Vatnajökull National Park, South Iceland
One of the greatest nature preservation projects in Iceland is Vatnajökull National Park – the home to Europe’s largest glacier. The glacier and its active volcanoes are, however, far from being the park’s only attraction. You can also find powerful waterfalls, colourful geothermal areas, vast barren landscapes, mysterious canyons and historical sites where Iceland’s most famous outlaw resided in exile – to name but a few. The Vatnajökull National Park was formally established in 2008, when several smaller parks were merged into one. It covers 13% of Iceland, or around 13.000 square km with the glacier and its many rivers and streams that flow from it towards the sea. The largest river is Jökulsá á Fjöllum, which runs over 200 km north, over Europe’s most powerful waterfall, Dettifoss and the adjacent geological mystery and natural beauty spot, Ásbyrgi, to the Arctic Sea.
Always Something New
The amazing sights within the park are too numerous to mention and all of them differ wildly from each other. Among the most popular are the beautiful Skaftafell area and Ásbyrgi, but Þórður H Ólafsson, Manager of the Park Office, encourages visitors to explore its other, less visited locations. “The park’s uniqueness is that no two areas are the same. Each has its own charm and beauty and is definitely worth a visit. You can actually visit the park year after year and never set your foot in the same place twice.” Other locations include a “hellish” volcanic crater, ice caves, mysterious canyons and oases in the desert of the Icelandic highlands.
Renewed Road System
Since the park’s establishment, several changes have been made to preserve the delicate ecosystem and increase the accessibility and service to its visitors. One has been the total overhaul of the park’s road system. “Before, it mostly consisted of tracks and trails which had been used for years without having ever been established as actual roads and driving on them was, for all intents and purposes, considered off-road driving. But now the formal road system has been increased from around 250 km to about 700 km of roads, ensuring travellers can access all the boundaries of the park without disturbing its environment,” says Þórður.

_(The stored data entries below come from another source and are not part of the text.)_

DFT results

O3-NaCoO2 [R-3m] was studied in r2SCAN+rVV10, where its G-modulus equals 108 GPa and its Young's modulus of elasticity equals 265 GPa.

Mo2Ga3Lu3O12 [Ia-3d, no. 230] was studied in r2SCAN+U, where its highest magnetic moment on any atom equals 1.76 μ_B, its volume magnetization μ_0M equals 0.00 T and its lowest energy among non-FM spin configurations, referenced to FM equals -3 meV per magnetic atom.

Within r2SCAN+DMFT at 600 K with no U on the anions, paramagnetic, Sr3Ni2CN4 [P-4m2, no. 115] (double counting: following, bands: r2scan, kelvin: 600, wavelength: 5000) is found to have a first plasmon energy from dynamical mean-field theory, for the best-conducting or mean polarisation of 1.62 eV.

The (110) surface of Sc2Zn2O [Fd-3m] was studied in r2SCAN+rVV10, where its electron work function equals 2.8 eV.

YBO3 [C2/c] (temperature: 300, grain: 20) was studied in Boltzmann equation in PET-MAD, on a structure that the potential relaxed and DFT didn't, where its isotropic average of the lattice thermal conductivity κ_l at room temperature from MLP-based BTE calculations equals 6.40 W/m·K, its largest eigenvalue of the κ_l tensor at room temperature (MLIP + BTE) equals 7.31 W/m·K, its smallest principal value of the MLIP-based BTE lattice thermal conductivity tensor at room temperature equals 5.80 W/m·K, its max-to-min anisotropy ratio of the phonon thermal conductivity at room temperature from BTE calculations with a machine-learned force field equals 1.26, its isotropic average of κ_l at room temperature in the absence of isotopic disorder (MLFF-based Boltzmann transport calculation) equals 6.42 W/m·K and its average phonon broadening relative to mode frequency at room temperature from the BTE with a machine-learning force field equals 1.70 %.

VLa2LiO6 [P-1, no. 2] was studied in r²SCAN, where its G-modulus equals 44 GPa and its Young's modulus of elasticity equals 116 GPa.

Within r²SCAN, Ba2ZnN2 [I4/mmm] is found to have a volumetric mass density of 5.43 g/cm3, an E_hull (compound itself excluded from the hull) of -55 meV atom⁻¹ and a cohesive energy (E_coh) of 3.64 eV/atom.

Within r2SCAN+rVV10, MoWS4 [P-3m1, no. 164] (temperature: 300) is found to have a vdW-corrected r2SCAN phonon thermal conductivity κ_ph in the direction of best heat conduction at room temperature of 145.3 W/m·K, a κ_L (avg., isotopically pure, 300 K, r2SCAN-BTE) of 121.92 W/m·K, a relative weight of four-phonon processes in the scattering of heat-conducting phonons at room temperature (r2SCAN Boltzmann transport) of 3.5 %, a κ-weighted median phonon MFP (r2SCAN, BTE, 300 K) of 278.9 nm, a BTE-calculated LTC along the a axis at room temperature using r2SCAN of 145.28 W/m·K and a lattice contribution to the thermal conductivity along b at room temperature (Boltzmann transport, r2SCAN meta-GGA) of 145.28 W/m·K.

DFT results

Crystal  Symmetry  System  Functional  Maximum electron drift velocity [10⁷ cm/s]  E-field to attain 90% of max. electron velocity [kV/cm]  Threshold field Eth for peak electron velocity [kV/cm]  Percentage fall in electron velocity from its maximum on doubling the field [%]  Electron drift velocity under an applied field of 100 kV/cm [10⁷ cm/s]  Electron ⟨E⟩ at 100 kV/cm [eV]
Zn3SeS2  Cc  bands: hse06, direction: fastest, kelvin: 300, field: 100, length: 50  ensemble Monte Carlo (on r2SCAN's valleys corrected by HSE06)  1.85  41  53  36  1.24  0.909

Task: estimate the MPB, on r²SCAN with the gap of HSE06 result for orthorhombic GaLaO4Sr [Cmcm, #63].
Answer: minimum pitch between two waveguides at 450 nm 795 nm

Task: estimate the MPB, on r²SCAN with the gap of HSE06 result for triclinic CsS3Sn [P-1, #2].
Answer: minimum pitch between two waveguides at 450 nm 563 nm

Task: estimate the MPB, on r²SCAN with the gap of HSE06 result for trigonal IInO6Pb [P312, #149].
Answer: minimum pitch between two waveguides at 450 nm 716 nm

Q: What does MPB, on r²SCAN with the gap of HSE06 give for orthorhombic Al2GeMgN4 [Pmn21, #31]?
A: The minimum pitch between two waveguides at 450 nm is 745 nm.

Simulation summary

Within LDA, Rb2MoOCl5 [I4mm] (-1% biaxial strain in the (110) plane) is found to have a maximum atom-resolved spin moment of 0.764 μ_B.
Within SCAN+rVV10, YMn3Al3GaO12 [R-3] (spins parallel) is found to have a maximum atom-resolved spin moment of 3.731 μ_B.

Although elaborate safety measures have been taken throughout the park, risks associated with glaciers and glacial rivers should never be taken lightly. Not all the river crossings in the park have been bridged and some require special vehicles to cross and the glacier itself should not be traversed without proper equipment and information. You’ll find information centres in Kirkjubæjarklaustur, Höfn, Ásbyrgi, Skaftafell and Skriðuklaustur and during the summer, the number of park rangers is increased substantially to make sure your visit to the park is an enjoyable one.